- [Instructions]:
(1) Using the text on annealed and as-spun ribbons, explain in one or two sentences why the equiaxed grains of the annealed Fe1.6Ni0.8 ribbon are thought to be a slightly B-rich 5:19:6 phase and the platelet-shaped grains the 1:4:1 phase.
(2) Answer these from the text on annealed and as-spun ribbons.
(a) What is the range of grain sizes in the annealed Fe1.2Ni0.8 ribbon?
(b) Which five elements are distributed uniformly according to the HAADF image and the map scanning images in Fig. 3k?
(c) How long are the short grains marked in blue in the annealed Fe1.6Ni0.8 ribbon?

- [Extract to read]:
# # # #

The annealed Fe1.2Ni0.4 ribbon (Fig. 3d) consists of equiaxed grains with sizes in the 56.1–200.1 nm range. The FFT patterns (Fig. S6d1 − d3) show that the ribbon consists of 1:4:1, 5:19:6, and 3:11:4 grains. When y increases to 0.6, the grain size and phase distribution are similar to those of the ribbons with y = 0.4. As shown in Fig. 3e, f, the Fe1.2Ni0.6 ribbon consists of the 1:4:1, 3:11:4, 5:19:6, and 2:7:3 grains. The grain sizes of the annealed Fe1.2Ni0.8 ribbon are in the 79.5–202.3 nm range, as shown in Fig. 3g. The FFT patterns (Fig. S6f1–f3) show that the equiaxed grains are 1:4:1, 3:11:4, 5:19:6, and 1.1:4:4 phases. The as-spun Fe1.6Ni0.8 ribbon (Fig. 3h) is composed of poorly crystallized 1:4:1 nanograins with the sizes in the 10–30 nm range distributed on the amorphous matrix (Fig. S7). The high-angle annular dark-field (HAADF) image and the map scanning images in Fig. 3k indicate that Sm, Co, Fe, Ni, and B are distributed uniformly, with no component segregation or crystalline phases. The energy dispersive spectroscopy (EDS) results show that the as-spun Fe1.6Ni0.8 ribbon mainly consists of the 1:4:1 phase with a Sm:(Fe, Co, Ni) ratio of 1:4.3.
The SEM image in Fig. 3i shows that the annealed Fe1.6Ni0.8 ribbon consists of platelet-shaped and equiaxed grains with two different sizes. The long platelet-shaped grains, marked in red with the lengths of 1.5–4.0 μm and widths of 0.2–0.6 μm, are the first phase to form. The short grains, marked in blue, are 0.5–1.2 μm long and 0.1–0.4 μm wide. The short platelet-shaped grains are distributed between long grains and are the phases formed after the long grains. The average size of the equiaxed grains is approximately 1.0 μm, as indicated by the white arrow, and these grains may precipitate after the long platelet-shaped grains and short platelet-shaped grains. Table 1 shows the EDS results for positions 1–7 in Fig. 3i, l. The equiaxed grains at position 1 and the long platelet-shaped grains at position 2 are Sm8.92Co13.09Fe17.81Ni2.98B57.20 = Sm1.0(Co0.39Fe0.53Ni0.09)3.80B6.41 and Sm9.52Co16.22Fe11.53Ni8.34B54.39 = Sm1.0(Co0.45Fe0.32Ni0.23)3.79B5.71, respectively, which are close to Sm:(Co+Fe+Ni) = 1:3.8. Moreover, the equiaxed grains are rich in Fe-B and poor in Co-Ni, whereas the platelet-shaped grains are rich in Co-Ni and poor in B, indicating that the equiaxed grains may be a slightly B-rich 5:19:6 phase and that the platelet-shaped grains are the 1:4:1 phase. In other words, the addition of Ni promotes the formation of platelet-shaped grains.

# # # #

- [Data]:
Computed values

According to r²SCAN+rVV10 with HSE06 band edges, C-type Lu2Si2O7(010) with a cubic HfC(100) overlayer, lattice match 2 (remark: this method failed a lab check: a barrier's change between two metals on one substrate) has an n-SBH of 2.78 eV and a p-SBH of 3.94 eV. At the r²SCAN+rVV10 with HSE06 band edges level, rhombohedral TiNb3O6(10-11) with a face-centered cubic Rh(110) overlayer (remark: this method failed a lab check: a barrier's change between two metals on one substrate) shows an n-SBH of 0.906 eV and a p-SBH of 0.443 eV. According to r²SCAN+rVV10, an orthorhombic FeAl6(100)/cubic RuTe2(110) junction (remark: this method failed a lab check: work of separation) has an interface separation energy of 1.81 J/m2. According to r²SCAN+rVV10 with HSE06 band edges, wolframite-type InNbO4(110) with a tetragonal Hf3Ge2(110) overlayer (remark: this method failed a lab check: a barrier's change between two metals on one substrate) has an n-SBH of 0.469 eV and a p-SBH of 4.40 eV. At the r²SCAN+rVV10 with HSE06 band edges level, Fm-3m Pt(111) on Fd-3m MgAl2O4(111), fit 3 (remark: this method failed a lab check: a barrier's change between two metals on one substrate) shows an n-SBH of 3.83 eV and a p-SBH of 3.44 eV. According to r²SCAN+rVV10 with HSE06 band edges, I-42m Zr3GeO8(001) on Pca21 ZrO2(100) has a valence band lineup (Zr3GeO8 measured from ZrO2) of -0.327 eV and a conduction band lineup (Zr3GeO8 measured from ZrO2) of -0.112 eV. According to HSE06+SOC, the Si1−xGex (x = 0.03125)/Si1−xGex (x = 0.9375) interface on a (110) Si substrate has a conduction band lineup (Si0.0625Ge0.9375 measured from Si0.96875Ge0.03125) of 0.133 eV, a valence band lineup (Si0.96875Ge0.03125 measured from Si0.0625Ge0.9375) of -0.971 eV, a calculated Eg(Si0.96875Ge0.03125) of 1.09 eV and a calculated Eg(Si0.0625Ge0.9375) of 0.257 eV. At the r²SCAN+rVV10 with HSE06 band edges level, tetragonal Cs2HgO2(110) with an α-Co2Si(001) overlayer (remark: this method failed a lab check: a barrier's change between two metals on one substrate) shows an n-SBH of 0.594 eV and a p-SBH of 2.81 eV. According to a dielectric-dependent hybrid+SOC, the β-Al0.75In0.5Ga0.75O3/β-Ga2O3 interface on a (001) β-Al0.5Ga1.5O3 substrate (remark: this method failed a lab check: barrier for holes) has a valence band lineup (β-Al0.75In0.5Ga0.75O3 measured from β-Ga2O3) of 0.154 eV. At the r²SCAN+rVV10 level, a tetragonal ZrH2(101)/hexagonal close-packed Os(0001) junction, lattice match 3 shows an interface separation energy of 3.69 J/m2, a d_min (film–substrate) of 1.82 Å and a Φ(ZrH2) − Φ(Os) of -1.63 eV. At the r²SCAN+rVV10 level, I4/mmm Ba3In2O6(001) on Ibam Ba2ZnAs2(010) shows an interface separation energy of 0.687 J/m2, a d_min (film–substrate) of 2.58 Å and an interfacial dipole energy of 0.0994 eV. At the r²SCAN+rVV10 level, a cubic LaZn(100)/defect chalcopyrite ZnIn2Te4(100) junction shows a d_min (film–substrate) of 2.70 Å and an interfacial dipole energy of -1.89 eV. At the r²SCAN+rVV10 level, Cr(110)/CaSnO3(001) shows a vertical distance across the interface of 1.24 Å. According to r²SCAN, AlxB1−xN (x = 0.9) in contact with GaN (remark: a learned potential made the glass) has a dielectric film density of 2.80 g/cm^3 and an ε∞ of the gate dielectric of 4.14. According to r²SCAN+rVV10 with HSE06 band edges, P63/mmc Hf(10-10) on P21/c Ba2TiO4(010) (remark: this method failed a lab check: a barrier's change between two metals on one substrate) has an n-SBH of 1.05 eV and a p-SBH of 4.72 eV. At the HSE06 with r²SCAN's spin-orbit shift level, a vertical Mg(OH)2/SiH heterostructure of monolayers shows a calculated Eg(SiH) of 2.91 eV and a calculated Eg(Mg(OH)2) of 4.69 eV. At the r²SCAN+rVV10 level, a hexagonal MnSb(10-10)/orthorhombic BiInO3(100) junction (remark: this method failed a lab check: work of separation) shows an interface separation energy of 1.40 J/m2. At the r²SCAN+rVV10 with HSE06 band edges level, cubic HgF2(100) grown on layered perovskite Ca3Ti2O7(100) shows a valence band lineup (HgF2 measured from Ca3Ti2O7) of 0.324 eV and a conduction band lineup (HgF2 measured from Ca3Ti2O7) of -1.22 eV. According to r²SCAN+rVV10, F-43m CdTe(111)B on R3m MoS2(0001) has an interface separation energy of 0.333 J/m2, a d_min (film–substrate) of 2.99 Å and an interfacial dipole energy of 0.219 eV. According to r²SCAN+rVV10, WSSe on MoTeS has an interlayer binding energy of 18.0 meV Å⁻², a d_interlayer of 3.44 Å and an interface dipole potential step of -0.122 eV. According to HSE06+SOC, In0.75Al0.25As0.3125P0.125Sb0.5625/Zn0.3125Mg0.6875Te on In0.75Al0.25As0.3125P0.125Sb0.5625(110) has a valence band lineup (In0.75Al0.25As0.3125P0.125Sb0.5625 measured from Zn0.3125Mg0.6875Te) of 0.878 eV, a calculated Eg(In0.75Al0.25As0.3125P0.125Sb0.5625) of 0.552 eV and a calculated Eg(Zn0.3125Mg0.6875Te) of 2.54 eV. According to r²SCAN+rVV10 with HSE06 band edges, cubic Cu3NbS4(100) with a fcc Cu(100) overlayer (remark: this method failed a lab check: a barrier's change between two metals on one substrate) has an n-SBH of 0.736 eV and a p-SBH of 1.84 eV. At the r²SCAN+rVV10 with HSE06 band edges level, a vertical MoxW1−xTe2 (x = 0.75)/PtSeTe heterostructure of monolayers (remark: this method failed a lab check: barrier for holes) shows a valence band lineup (PtSeTe measured from Mo0.75W0.25Te2) of 0.226 eV. According to r²SCAN+rVV10 with HSE06 band edges, tetragonal Sr2ZnN2(001) grown on kesterite-type Cu2ZnSnS4(100) has a valence band lineup (Sr2ZnN2 measured from Cu2ZnSnS4) of 0.268 eV and a conduction band lineup (Sr2ZnN2 measured from Cu2ZnSnS4) of 0.559 eV.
{"compound": "H-adsorbed Cu(110) (θ = 22.3 H/nm², initially adsorbate-free surface)", "system": "reaction 1/2 H2(g) → H(surface), 0.72 nm² cell", "method": "RPBE//r2SCAN+rVV10", "remark": "r2SCAN+rVV10 missed its lab check", "mean differential reaction energy over the range from zero to this coverage [eV]": 0.15, "mean differential reaction energy over the coverage step from 16.7 per nm² to this coverage [eV]": 0.44}
{"compound": "(2×1)-reconstructed Si(100) carrying one H on every dimer atom and 5.1 adsorbed HCl/nm²", "system": "reaction HCl(g) → HCl(surface, split or whole), 1.18 nm² cell", "method": "HSE06//r2SCAN+rVV10", "remark": "r2SCAN+rVV10 missed its lab check on metals; a rebuilt layer, which a real surface needn't reach", "mean differential reaction energy over the range from zero to this coverage [eV]": -0.72, "mean differential reaction energy over the coverage step from 3.4 per nm² to this coverage [eV]": -0.74}
{"compound": "initially clean monoclinic HfO2(-111) with 5.3 O per nm² each replaced by 2 Br", "system": "reaction O(surface) + 2 HBr(g) → 2 Br(surface) + H2O(g), 1.31 nm² cell", "method": "(RPA+rSE)@PBEsol//r2SCAN+rVV10", "remark": "not checked against measurements; a rebuilt layer, which a real surface needn't reach; rSE may overbind here", "mean differential reaction energy over the range from zero to this coverage [eV]": -0.84}
{"compound": "H-adsorbed Mo(110) (θ = 3.6 H/nm², initially adsorbate-free surface)", "system": "reaction H(g) → H(surface), 0.84 nm² cell", "method": "r2SCAN+rVV10", "remark": "this method missed its lab check", "mean differential reaction energy over the range from zero to this coverage [eV]": -3.16}
{"compound": "rearranged form of α-cristobalite SiO2(101) with NH2, after replacing 1.2 NH2 per nm² by Cl", "system": "reaction NH2(surface) + 1/2 Cl2(g) → Cl(surface) + 1/2 N2(g) + H2(g), 1.63 nm² cell", "method": "RPBE//r2SCAN+rVV10", "remark": "not checked against measurements; the surface is metastable, as it has a lower form", "mean differential reaction energy over the range from zero to this coverage [eV]": -0.51}
{"compound": "initially bare β-Si3N4(10-10), after replacing 2 N by 3 O at 4.5 places per nm²", "system": "reaction 2 N(surface) + 3 H2O(g) → 3 O(surface) + 2 NH3(g), 1.32 nm² cell", "method": "rev-vdW-DF2//r2SCAN+rVV10", "remark": "not checked against measurements; a rebuilt layer, which a real surface needn't reach; the slab may be too thin", "mean differential reaction energy over the range from zero to this coverage [eV]": -6.14, "mean differential reaction energy over the coverage step from 3.0 per nm² to this coverage [eV]": -6.42}
{"compound": "initially bare Ir(111), after adsorbing 3.9 F per nm²", "system": "reaction HF(g) → F(surface) + 1/2 H2(g), 0.76 nm² cell", "method": "rev-vdW-DF2//r2SCAN+rVV10", "remark": "r2SCAN+rVV10 missed its lab check", "mean differential reaction energy over the range from zero to this coverage [eV]": 0.27}
{"compound": "I-adsorbed Al(110) (θ = 4.4 I/nm², initially adsorbate-free surface)", "system": "reaction 1/2 I2(g) → I(surface), 0.90 nm² cell", "method": "rev-vdW-DF2//r2SCAN+rVV10", "remark": "r2SCAN+rVV10 missed its lab check", "mean differential reaction energy over the range from zero to this coverage [eV]": -1.61, "mean differential reaction energy over the coverage step from 2.2 per nm² to this coverage [eV]": -1.61}
{"compound": "initially bare RuAl(110), after adsorbing 8.0 N per nm²", "system": "reaction N(g) → N(surface), 1.00 nm² cell", "method": "rev-vdW-DF2//r2SCAN+rVV10", "remark": "r2SCAN+rVV10 missed its lab check; r2SCAN+rVV10's magnetism here may be an artefact; this coverage is unstable against its neighbours, or a lower structure was missed", "mean differential reaction energy over the range from zero to this coverage [eV]": -5.53}
{"compound": "AlN(10-10), with one OH on each top Al and one H on each top N, after adsorbing 4.3 HCl per nm²", "system": "reaction HCl(g) → HCl(surface, split or whole), 0.93 nm² cell", "method": "HSE06//r2SCAN+rVV10", "remark": "not checked against measurements; a rebuilt layer, which a real surface needn't reach; the starting surface has a lower form", "mean differential reaction energy over the range from zero to this coverage [eV]": -0.97, "mean differential reaction energy over the coverage step from 2.2 per nm² to this coverage [eV]": -1.00}
{"compound": "originally unterminated anatase TiO2(101) in which 0.9 oxygen atoms per nm² have each been exchanged for 2 chlorine", "system": "reaction O(surface) + 2 HCl(g) → 2 Cl(surface) + H2O(g), 1.16 nm² cell", "method": "RPBE//r2SCAN+rVV10", "remark": "not checked against measurements", "mean differential reaction energy over the range from zero to this coverage [eV]": -0.38}
{"compound": "hydroxylated monoclinic ZrO2(-111), with 4.5 bridging OH per nm², after replacing 0.8 OH per nm² by F", "system": "reaction OH(surface) + 1/2 F2(g) → F(surface) + 1/2 O2(g) + 1/2 H2(g), 1.33 nm² cell", "method": "HSE06//r2SCAN+rVV10", "remark": "not checked against measurements", "mean differential reaction energy over the range from zero to this coverage [eV]": -0.96}
{"compound": "N-adsorbed Ru(0001) (θ = 4.0 N/nm², initially adsorbate-free surface)", "system": "reaction NH3(g) → N(surface) + 3/2 H2(g), 0.76 nm² cell", "method": "rev-vdW-DF2//r2SCAN+rVV10", "remark": "r2SCAN+rVV10 missed its lab check", "mean differential reaction energy over the range from zero to this coverage [eV]": -0.26}
{"compound": "germanium (100) surface, initially bare with p(2×2) buckled dimers, with 1.6 × 10¹⁴ F atoms/cm² adsorbed", "system": "reaction 1/2 F2(g) → F(surface), 1.28 nm² cell", "method": "rev-vdW-DF2//r2SCAN+rVV10", "remark": "r2SCAN+rVV10 missed its lab check on metals", "mean differential reaction energy over the range from zero to this coverage [eV]": -3.54}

Computed values

[transition-state theory on rev-vdW-DF2//r2SCAN+rVV10] bare Mo(110), bis(tert-butylimido)bis(dimethylamido)molybdenum adsorbed on a full inhibitor layer of butylphosphonic acid (bound by BuPO3H2 → PC4H10O3* + ½ H2; 5.9 per nm²), 1.54 nm² cell, gas at 10 Pa (remark: not checked against measurements; with estimated vibrations): log10 θ_mol,eq (fractional, non-reactive) at 250 °C = -11.7
[r²SCAN] Ir (Fm-3m), in shear on (111) along [1-10], other stresses relaxed: lowest phonon frequency at 10.5% shear strain (small-supercell wavevectors, translational modes excluded, negative if imaginary) = 1.35 THz
[r2SCAN+rVV10 with PBEsol's Born charges and ε∞] perovskite CaTiO3 with 4 Y for Ca and 4 Al for Ti in 8 formula units, one quasi-random cell, stress-free, space group P1, pseudocubic axes a ≤ b ≤ c, single domain at 0 K and fixed strain (remark: this method missed its lab check; the perovskite cell's tilts and polarity may come from its cation order; the cell is polar, so this may be a frozen ferroelectric's response; r2SCAN+rVV10 overestimates undoped CaTiO3's permittivity): isotropic average of the static dielectric tensor = 33.6, static relative permittivity along the a axis = 36.2, static relative permittivity along the b axis = 34.0, εc(0) = 30.7
[ωB97M-V//ωB97X-D3(BJ)] the gas-phase dissociation Hf(NMe2)3(OiPr)⁺ → Hf(NMe2)2(OiPr) + NMe2⁺ (remark: not checked against measurements; a ground state's spin is unsure; the ion is taken intact, though it has a lower isomer): ΔE_diss(0 K) = 5.95 eV
[r2SCAN+rVV10] (0001)-oriented β-Si₃N₄ with 6.0 NH₂ and 6.0 NH surface species per nm², band of the antisymmetric deformation of CH3 bonded to Si (4 modes per cell) at the reacting site after the step N-H* + SiMe2(NMe2)2 → N-SiMe2(NMe2)* + HNMe2, supercell cross-section 1.5 nm² (remark: such values missed their lab check in r2SCAN+rVV10; the product may have lower forms): intensity-weighted band center in the harmonic approximation = 1453 cm-1, vibrational wavenumber in the harmonic approximation with hydrogen exchanged for deuterium = 1045 cm-1
[HSE] Fe on S's site in free-standing monolayer 2H-MoS2 (remark: such sites, shapes and spins missed their lab check): nearest-neighbor Fe–Mo distance in charge state -1 = 2.61 Å, net Bader charge of Fe in the -1 charge state = 0.52 e
[r2SCAN+rVV10] Si(nPr)Cl3 adsorbed on bare Co(0001), coverage 1.19 per nm², reacted: split into SiC3H7Cl (on Co) and 2 × Cl (on Co), 2 Si-Cl bonds opened (remark: this method missed its lab check; other products may be lower): adsorption energy of the reacted state relative to the gas-phase molecule (negative if exothermic) = -2.73 eV
[HSE06 ΔSCF on r2SCAN+rVV10 geometries] amorphous SiO₂ with 4.1 OH groups/nm², C atom (in C8H18MoN2; bonded to N and 3 C; C-N 1.45 Å, C-C 1.53 Å) of the adsorbed product of the step O-H* + O-Mo(NtBu)2(NMe2)* → (O)2Mo(NtBu)2* + HNMe2 (earlier: Mo(NtBu)2(NMe2)2 binds at O-H and loses NMe2 as HNMe2), adsorbate coverage of 0.69 per nm² (remark: its lab check passed, but had no case like this; one small patch, and a learned potential made the glass; the surface is metastable, as it has a lower form; the product may have lower forms): C 1s core-electron binding energy (CEBE) from the adsorbate-free substrate's vacuum level on a scale anchored to one measured line = 291.30 eV
[harmonic transition-state theory on rev-vdW-DF2] surface reaction Al(N(CH₃)₂)3Cl(ads) → Al(N(CH₃)₂)2Cl(ads) + N(CH₃)₂(ads) on RhAl(110) with mixed Al/Rh termination (remark: this method missed its lab check on barriers; the barrier may be too low, as DFT didn't follow the whole path): log10(kf/s⁻¹) at 200 °C = 5.5, log10(kf/s⁻¹) at 300 °C = 6.8, log10(kf/s⁻¹) at 400 °C = 7.7, log10 kb (s⁻¹ per site, unit coverages) at 300 °C = 1.9
[HSE] InGaZnO4 (P2/m), N on O's site next to a vacancy of In, with its cations ordered, in its lowest form at each charge (remark: the supercell may bias an open shell's anisotropy; not checked against measurements): formation energy change ΔE_form of the defect in charge state 0 for a -1.5% hydrostatic change in cell volume = 127 meV, formation energy change ΔE_form of the defect in charge state 0 for a +1.5% hydrostatic change in cell volume = -160 meV, E_form(ε_biax = -2%) − E_form(ε_biax = 0), (001) plane, q = 0 = -307 meV, E_form(ε_biax = +2%) − E_form(ε_biax = 0), (001) plane, q = 0 = 86 meV, strain-induced shift in formation energy for charge state q = 0, uniaxial stress along [100], ε = -1% = -19 meV, strain-induced shift in formation energy for charge state q = 0, uniaxial stress along [100], ε = +1% = 6 meV
[HSE] oxygen vacancy near the SiO₂/Si(111) interface, 2.5 Å from interface 2 in a-SiO₂, coordinated by 2 Si (remark: one site in one model; a metastable level; a lower state of another sort isn't counted; this method missed its lab check; includes rebonding): mass-weighted structural difference between the equilibrium geometries in charge states +2 and +1 = 6.9 amu^½ Å
[r2SCAN+rVV10] AlN(10-10), with one NH2 on each top Al and one H on each top N, after replacing 2.2 NH2 per nm² by Cl, 0.93 nm² cell: VBM of the upper half of the slab vs. vacuum = -5.94 eV, lowest unoccupied eigenvalue of the upper half of the slab, aligned to the vacuum level = -1.50 eV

# # # #

- [Replies]:
(1) The equiaxed grains are rich in Fe-B and poor in Co-Ni, whereas the platelet-shaped grains are rich in Co-Ni and poor in B. This difference in composition indicates the two phases.

(2)
(a) 79.5–202.3 nm
(b) Sm, Co, Fe, Ni, and B
(c) 0.5–1.2 μm